* EXPLORE THE MATERIAL:
a: List every emotion that, according to the text about the self and emotions, is personified in the Disney movie Inside Out.
b: In the text about the self and emotions, what is said to be bundled up with our love for our spouse?

From this vantage, there is no circumscribed, autonomous entity that is a priori designated “the self.” What counts as “self” is dynamic and context-dependent.

But with ‘I’ and ‘affect’ thus disentangled, the push to project the reason for ‘our anger’ into the object or person that has aroused it, of positing innate, essential characteristics—thinking of them as inherently inconsiderate, stupid, or even evil—disappears: the anger is just another fact of the world—real, obviously, but not any more some mysterious force that has taken hold of our ‘self’. The innate characteristics of others are shown to be just projections of our own affect—in Buddhist terms, this is the notion of ‘emptiness’.

It’s rather more like in the Disney movie Inside Out: there, the personifications of joy, sadness, fear, anger, and disgust vie for control of the behavior of a young girl, but a distinct self is nowhere to be found. So, we can acknowledge the existence of anger—without letting it take over the controls.

That doesn’t mean that the affects lose their motivating power. Bundled up with the anger is still the motivation to act accordingly. Likewise, bundled up with our love for our spouse is still the care for their well-being. These are, after all, real things in the world. But we’re no longer passive objects of the way our emotional winds blow us around; rather, we’re free to be truly self-governed, autonomous agents.

Of course, succeeding in realizing such freedom is a distant end-goal that is likely unattainable for all but the most dedicated students of contemplative practice, and even for them, may take years or decades. But we don’t typically evaluate any skill by its conceivable distant end-goal. We don’t think learning math is only worth it if eventually we solve the Riemann conjecture; we don’t climb rocks only to one day be able to take on Mount Everest. Even a little can go a long way—think of the difference between someone who knows how to add and someone who doesn’t, in terms of not being ripped off on the restaurant bill. Or think of the value of basic literacy: simply being able to read and write opens up entirely new worlds of experience and communication, without aiming for equaling Shakespeare. The same may well be true with basic contemplative competence—but unlike basic math or literacy, it’s just not a skill that’s widely taught.

* DATA SUPPLIED:
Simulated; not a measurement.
{"formula": "TiCuAu4", "space_group": "Pmmm", "property": "orbital make-up of the electronic states", "method": {"name": "r²SCAN, with Löwdin's projections of the states", "program": "our DFT code", "known_error": "In our tests on 61 crystals, our DFT code and VASP agreed within 0.05 eV on a centre and 1 point on a share nine times in ten, but another choice of orbitals often changes a share by 10 to 60% of itself, and typically moves a centre by 0.1 eV, or by 0.3 for an early metal's d and 0.7 for a metal's p."}, "notes": ["Our DFT code projects the states on free atoms' orbitals, made orthogonal by Löwdin's method, and our own script averages over energy, so counts and shares are approximate.", "A shell's centre is the mean energy of the middle 80% of its filled states, over all its element's atoms, and its marks are the means around their 10% and 90% points. Its count includes its share of the bonds, so a formally empty shell has one too.", "Energies are from the Fermi level, and states are counted down to −12 eV, or −17 for Ti 3d. A shell may have gaps between its marks, so its centre is a mean and needn't be a level. Weight in a distant band can pull a mark far out, and the centre too.", "Densities of states are of both spins, and are converged to about 5%, except beside narrow peaks and in dips. Those at the Fermi level are averaged over about 0.1 eV, so beside a steep edge they take in its tail.", "The rest of the states lies in shells that aren't named, such as most elements' outer s, or in no orbital, as between the atoms. Most metals' empty p shells aren't projected on, so their neighbours' counts and shares take in part of that weight.", "These states are calculated without spin–orbit coupling, which would split Au 5d.", "The remaining notes are on the crystal's structure and ground state.", "r²SCAN can give a metal moments that are too large, or that the real one lacks, and can choose the wrong order."], "caution": "The crystal's structure or ground state is in some doubt; see the notes after the results.", "structure": {"cell": {"a": 3.067, "b": 3.608, "c": 8.873}, "sites": [["Ti", "1a", 0, 0, 0], ["Cu", "1h", 0.5, 0.5, 0.5], ["Au", "2q", 0, 0, 0.3443], ["Au", "2t", 0.5, 0.5, 0.1648]], "relaxed_in": "r²SCAN", "starting_structure": "a calculated one from the Open Quantum Materials Database"}, "values": {"filled_shells": {"Ti 3d": {"electrons_per_atom": 2.9, "centre_eV": -2.14, "lower_mark_eV": -6.1, "upper_mark_eV": -0.2}, "Cu 3d": {"electrons_per_atom": 9.8, "centre_eV": -2.32, "lower_mark_eV": -4.1, "upper_mark_eV": -1.6}, "Au 5d": {"electrons_per_atom": 9.7, "centre_eV": -4.81, "lower_mark_eV": -6.5, "upper_mark_eV": -2.8}}, "states_at_the_fermi_level_per_eV_per_atom": 0.51, "mean_states_per_eV_per_atom_in_ranges_from_the_fermi_level": {"−1.5 to 0 eV": 0.45, "−0.3 to 0 eV": 0.52, "0 to 0.3 eV": 0.51, "0 to 1.5 eV": 0.63}, "shares_at_the_fermi_level_percent": {"Ti 3d": 52, "Au 5d": 12, "Cu 3d": 4, "the rest": 31}, "states_at_the_fermi_level_per_eV_per_atom_of_its_element": {"Ti 3d": 1.57, "Cu 3d": 0.14, "Au 5d": 0.095}}, "ground_state": {"method": "r²SCAN", "program": "our DFT code", "energy_above_hull_meV_per_atom": 57, "magnetic_order": "antiferromagnetic", "kind_of_order_is_decided_in_this_method": false}, "notes_on_the_results": {"notes": ["Within 1.5 eV of the Fermi level the density of states, per eV and atom and averaged over about 0.1 eV, is highest (0.88) at +1.30 eV. Within 1.5 eV of the Fermi level it is lowest (0.37) at −1.25 eV.", "The remaining notes are on the crystal's structure and ground state.", "The crystal's relaxation began in space group P4/mmm with 6 atoms in the primitive cell, and didn't keep that symmetry.", "The magnetic order is undecided, since the lowest states are too close to rank with confidence.", "Against the structure on which the magnetic orders were first compared, the lowest one's relaxation strains the crystal by up to 9.4%."]}, "run_times": {"this_property": ["Our DFT code, r²SCAN single point with density of states (24 atoms, 144 k-points, 840-point k-mesh for the density of states, spin-polarised): 3.1 min on 16 vCPUs (AMD EPYC)."]}}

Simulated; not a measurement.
{"fragment": "SiCl", "formula": "SiCl", "covered_by": "CO*, 8 in the cell, or 7.9 a nm²", "face": "Rh(111)", "about": "Part of a network of reactions for the thermal atomic layer deposition of Rh on itself. The slab was cut from the crystal at rev-vdW-DF2's lattice (a = 3.811 Å), and is 6.6 Å thick, with its lowest 50% of atoms held. In rev-vdW-DF2's tests of this slab with Cl, CO and an adatom, a finer k-mesh than the energies' moved an energy of adsorption by up to 0.01 eV (0.6%), a wider cell (where the site was the same) by 0.04 eV (2.1%), and more held layers by 0.06 eV (3.0%), where the percentages are of those energies' mean size. The clean slab has no moment in rev-vdW-DF2, but r²SCAN+rVV10 has a magnetic state that is 3 meV an atom lower, which isn't used.", "method": "Plane-wave PAW DFT in our DFT code. rev-vdW-DF2 made the structures and vibrations, from starts that learned potentials proposed, and r²SCAN+rVV10, optB88-vdW and RPBE are single points on those structures. optB88-vdW is close kin to rev-vdW-DF2, so their agreement shows little. RPBE has no dispersion, so it binds large fragments too weakly, to the slab and to each other. A star marks what is adsorbed. Energies are electronic, with no zero-point energy unless they say so. PET-MAD ran with D3 dispersion. The slab is Rh64, with its lowest 32 atoms held, in a cell of 1.01 nm² by 22.5 Å, with a dipole correction. Its k-mesh is 2×2 shifted for structures and 3×3 shifted for energies, which are extrapolated from a Gaussian smearing of 0.2 eV. Each energy had a search for lower electronic states. rev-vdW-DF2's also tested for a magnet, and the other methods have spin only where it found one. In a bond or a structure the slab's atoms are marked (s) and the layer's (l), and z is from the slab's highest atom under the layer alone. Atoms count as bonded within 1.22 times the sum of their covalent radii plus 0.1 Å, and hollows of different stacking aren't told apart. The layer's copies are spectators, and whatever the equation names is added to them. Every structure has that same count, which stay whole on the slab but are arranged anew, and its energy is taken against the layer alone, as its own search arranged it, which needn't be the lowest way. What is added can squeeze the spectators into the rest of a small cell, which can cost more than on a wide face at this coverage. Only a metal atom that is added, bare or in a complex, may bond to spectators, and not if one of its ligands is their like. Any other bond to one counts as another species, and so as another step. Whether such a layer would form, or last at a process's temperature, isn't tested here.", "the_layer_alone_in_rev-vdW-DF2": {"copies_by_their_bonds": {"C to 3 Rh": 8}}, "known_errors": ["Against 9 binding energies of H, O and small molecules on Ru, Rh and Ir, derived from measurements, the mean absolute error was 0.33 eV (29% of the mean size) in rev-vdW-DF2, 0.49 (43%) in r²SCAN+rVV10, 0.33 (29%) in optB88-vdW and 0.29 (25%) in RPBE. In rev-vdW-DF2, all of them were too strong. RPBE's error is mostly that of NH₃ and two alkanes, which it binds too weakly or not at all. In rev-vdW-DF2, 7 differences between them of over 0.2 eV (0.61 on average) were 25% off, and 100% had the right sign. So rev-vdW-DF2 missed our pass mark (0.2 eV and 25%, with differences under 50% off and 85% right in sign). Trends between faces are barely tested. No measured case had a halogen, a precursor or a large ligand, or was on Mo or a compound.", "That check is of clean faces. Among spectators only two values were checked, water's binding among O on Ru and CO's barrier to burning among O on Rh (with 0.44 of a layer, against the measured 0.5), and the mean absolute error was 0.18 eV (20% of the mean size) in rev-vdW-DF2, 0.33 (37%) in r²SCAN+rVV10, 0.18 (21%) in optB88-vdW and 0.27 (30%) in RPBE. These are too few for a pass.", "A lower arrangement may exist. For 28 of 280 early fragments on covered faces, a saddle's descent lay over 0.07 eV below the search's state: for two large precursors by about 1 eV, or a third of their binding, and otherwise by up to 0.4 eV.", "Of 161 random states and tops on covered faces, a search twice as long from another seed found one lower by over 0.1 eV for 29 (18%), by 1.12 eV at most, and only a higher one for 25. It found one for 1 of the 2 that had none.", "In 14 random cases with no spin in the narrower cells, VASP's r²SCAN+rVV10 gave the saddles' heights over their two ends within 0.008 eV of this program's on average (1.0% of their mean size), and 0.04 eV at worst."], "search": "The learned potential PET-MAD relaxed 56 starts, and then 32 changes to the lowest. Some were set aside, as it bonded to a spectator (4 starts); it broke up (3 starts). Another learned potential relaxed the lowest again. DFT relaxed 5 of the proposed structures.", "reaction": "SiH4(g) + HCl(g) → SiCl* + 2.5 H2(g)", "its_energy_eV": {"covered": {"rev-vdW-DF2": -2.41, "r²SCAN+rVV10": -2.67, "optB88-vdW": -2.4, "RPBE": -1.54, "range": "1.13 eV, 50% of their mean size (0.27 eV without RPBE)", "signs": "agree"}, "clean": {"rev-vdW-DF2": -2.87, "r²SCAN+rVV10": -3.07, "optB88-vdW": -2.8, "RPBE": -2.3}}, "rise_from_the_clean_face_eV": {"rev-vdW-DF2": 0.46, "r²SCAN+rVV10": 0.4, "optB88-vdW": 0.4, "RPBE": 0.76, "range": "0.36 eV, 71% of their mean size (0.06 eV without RPBE)", "signs": "agree"}, "in_rev-vdW-DF2": {"bonded": "Si to 3 Rh", "bonded_on_the_clean_face": "Si to 3 Rh", "bonds_to_the_slab_Å": {"Si1–Rh(s)": [2.28, 2.29, 2.33]}, "own_bonds_Å": {"Si1–Cl2": 2.01}, "bader_charge_e": 0.95, "bader_charges_e": {"Si1": 1.61, "Cl2": -0.66}, "work_function_eV": {"the_layer_alone": 7.17, "with_it": 6.68}, "wavenumbers_cm-1": "62 82 221 239 255 639", "to_the_nearest_spectators_Å": ["Si1–C(l) 3.16", "Si1–C(l) 3.24", "Si1–C(l) 3.32"], "structure_Å": "Si1 0.00 0.00 1.62; Cl2 -0.04 -0.06 3.64; Rh(s) 1.47 -0.69 0.01; Rh(s) 0.08 1.70 0.04; Rh(s) -1.31 -0.67 -0.11; C(l) 2.80 -1.46 1.44; C(l) 0.12 3.24 1.43; C(l) -2.83 1.73 1.87"}, "run_times": ["a search for a fragment's layers with the learned potential PET-MAD (104 atoms): 1,546 s on 16 vCPUs (AMD EPYC).", "anneals by molecular dynamics, and relaxations with a learned potential, and not DFT (80 atoms): 103 s on one shared H100.", "relaxations with a learned potential, and not DFT, 2 runs (80 to 82 atoms): 1 to 2 s each on one shared H100.", "rev-vdW-DF2 relaxation of a slab in our DFT code, 9 runs (80 to 82 atoms): 43 to 320 s each on 16 vCPUs (AMD EPYC, Intel Xeon).", "rev-vdW-DF2 single point on a slab in our DFT code, with a search for lower electronic states, 4 runs (80 to 82 atoms): 22 to 773 s each on 16 vCPUs (AMD EPYC, Intel Xeon).", "a search for a fragment's poses with the learned potential PET-MAD (66 atoms): 94 s on 16 vCPUs (AMD EPYC).", "a search for a fragment's poses among spectators with the learned potential PET-MAD (82 atoms): 266 s on 16 vCPUs (AMD EPYC).", "r²SCAN+rVV10 single point on a slab in our DFT code, with a search for lower electronic states, 2 runs (80 to 82 atoms): 198 to 312 s each on 16 vCPUs (AMD EPYC, Intel Xeon).", "optB88-vdW single point on a slab in our DFT code, with a search for lower electronic states, 2 runs (80 to 82 atoms): 42 to 61 s each on 16 vCPUs (AMD EPYC).", "RPBE single point on a slab in our DFT code, with a search for lower electronic states, 2 runs (80 to 82 atoms): 61 to 134 s each on 16 vCPUs (Intel Xeon).", "rev-vdW-DF2 force constants of an adsorbate by finite differences in our DFT code (82 atoms): 550 s on 16 vCPUs (Intel Xeon)."]}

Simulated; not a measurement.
{"formula": "Ca3HfSi2O9", "space_group": "P2_1/c", "property": "electric field gradients and quadrupole couplings", "method": {"name": "r²SCAN", "program": "dft", "known_error": "In our tests on 74 crystals, 83 quadrupole couplings of various elements lay typically 10% from the measured ones, and within 25% four times in five, though small ones can be far off."}, "notes": ["The gradients are for atoms at rest. Vzz is the tensor's principal value of largest size. A coupling is the size of eQVzz/h, for the isotope's tabulated quadrupole moment Q (Stone, IAEA, INDC(NDS)-0833, 2021). A site's number counts its element's sites in the structure's order.", "Spin–orbit coupling is left out, which can move the gradients at and beside Hf. In our tests it moved some heavy elements' by next to nothing, and Bi's in Bi₂Se₃ by over half.", "The remaining notes are on the crystal's structure and ground state.", "The gap in r²SCAN is typically 20 to 30% too narrow, by our tests."], "caution": "Some of these results are doubtful; see the notes after them.", "structure": {"cell": {"a": 7.362, "b": 10.143, "c": 10.417, "beta": 91.27}, "sites": [["Ca", "4e", 0.1184, 0.1695, 0.0868], ["Ca", "4e", 0.3641, 0.0789, 0.3885], ["Ca", "4e", 0.3728, 0.6954, 0.4007], ["Hf", "4e", 0.1216, 0.562, 0.1156], ["Si", "4e", 0.1681, 0.6233, 0.6828], ["Si", "4e", 0.4011, 0.1366, 0.8077], ["O", "4e", 0.0853, 0.0035, 0.2549], ["O", "4e", 0.0929, 0.112, 0.5113], ["O", "4e", 0.1054, 0.7346, 0.2393], ["O", "4e", 0.1441, 0.6131, 0.5302], ["O", "4e", 0.3034, 0.0016, 0.7619], ["O", "4e", 0.3402, 0.6088, 0.0161], ["O", "4e", 0.3558, 0.2328, 0.2235], ["O", "4e", 0.3794, 0.1691, 0.9574], ["O", "4e", 0.384, 0.607, 0.728]], "relaxed_in": "r²SCAN", "starting_structure": "a calculated one from the Materials Project"}, "values": {"sites": {"Ca1": {"Vzz_1e21_V_per_m2": 3.2, "asymmetry": 0.85, "isotope": "43Ca", "quadrupole_coupling_size_MHz": 3.16, "highest_NQR_line_MHz": 0.624}, "Ca2": {"Vzz_1e21_V_per_m2": -3.44, "asymmetry": 0.87, "isotope": "43Ca", "quadrupole_coupling_size_MHz": 3.39, "highest_NQR_line_MHz": 0.667}, "Ca3": {"Vzz_1e21_V_per_m2": 2.8, "asymmetry": 0.42, "isotope": "43Ca", "quadrupole_coupling_size_MHz": 2.76, "highest_NQR_line_MHz": 0.581}, "Hf": {"Vzz_1e21_V_per_m2": 25.6, "asymmetry": 0.49, "isotope": "177Hf", "quadrupole_coupling_size_MHz": 2084, "highest_NQR_line_MHz": 435}, "Si1": {"Vzz_1e21_V_per_m2": 3.49, "asymmetry": 0.31}, "Si2": {"Vzz_1e21_V_per_m2": 3.75, "asymmetry": 0.15}, "O1": {"Vzz_1e21_V_per_m2": 4.48, "asymmetry": 0.42, "Vzz_axis": "towards a neighbouring Si", "isotope": "17O", "quadrupole_coupling_size_MHz": 2.78, "highest_NQR_line_MHz": 0.806}, "O2": {"Vzz_1e21_V_per_m2": 1.13, "asymmetry": 0.06, "Vzz_axis": "at 38° to its shortest bond (to Hf)", "isotope": "17O", "quadrupole_coupling_size_MHz": 0.698, "highest_NQR_line_MHz": 0.209}, "O3": {"Vzz_1e21_V_per_m2": 3.6, "asymmetry": 0.47, "Vzz_axis": "towards a neighbouring Si", "isotope": "17O", "quadrupole_coupling_size_MHz": 2.23, "highest_NQR_line_MHz": 0.643}, "O4": {"Vzz_1e21_V_per_m2": 3.71, "asymmetry": 0.11, "Vzz_axis": "towards a neighbouring Si", "isotope": "17O", "quadrupole_coupling_size_MHz": 2.29, "highest_NQR_line_MHz": 0.687}, "O5": {"Vzz_1e21_V_per_m2": 4.54, "asymmetry": 0.85, "Vzz_axis": "towards a neighbouring Si", "isotope": "17O", "quadrupole_coupling_size_MHz": 2.81, "highest_NQR_line_MHz": 0.761}, "O6": {"Vzz_1e21_V_per_m2": 1.07, "asymmetry": 0.99, "isotope": "17O", "quadrupole_coupling_size_MHz": 0.659, "highest_NQR_line_MHz": 0.175}, "O7": {"Vzz_1e21_V_per_m2": 4.18, "asymmetry": 0.3, "Vzz_axis": "at 12° to its shortest bond (to Si)", "isotope": "17O", "quadrupole_coupling_size_MHz": 2.59, "highest_NQR_line_MHz": 0.764}, "O8": {"Vzz_1e21_V_per_m2": 3.4, "asymmetry": 0.25, "Vzz_axis": "towards a neighbouring Si", "isotope": "17O", "quadrupole_coupling_size_MHz": 2.11, "highest_NQR_line_MHz": 0.624}, "O9": {"Vzz_1e21_V_per_m2": 7.01, "asymmetry": 0.27, "Vzz_axis": "along a", "isotope": "17O", "quadrupole_coupling_size_MHz": 4.34, "highest_NQR_line_MHz": 1.28}}}, "ground_state": {"method": "r²SCAN", "program": "dft", "energy_above_hull_meV_per_atom": 0, "magnetic_order": "none"}, "notes_on_the_results": {"notes": ["By Löwdin's projections, O1's p orbital along the axis of Vzz holds 1.64 electrons, and the two across it 1.75 each on average; O5's p orbital along the axis of Vzz holds 1.63 electrons, and the two across it 1.75 each on average; O9's p orbital along the axis of Vzz holds 1.61 electrons, and the two across it 1.79 each on average. These counts move charge from anions to cations, so they compare only between sites with like neighbours, and to about 0.03 electron. In our tests an imbalance of under 0.2 electron followed the gradient poorly.", "Where the asymmetry is near 1, Vzz's sign and axis say little."]}, "run_times": {"this_property": ["r²SCAN single point with electric field gradients (60 atoms, 54 k-points): 34 s on 16 vCPUs (AMD EPYC).", "r²SCAN single point (60 atoms, 54 k-points): 46 s on 16 vCPUs (AMD EPYC).", "Together these used 21 vCPU-minutes."]}}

* ANSWERS TO THE TASKS:
a: Joy, sadness, fear, anger, and disgust.

b: The care for their well-being.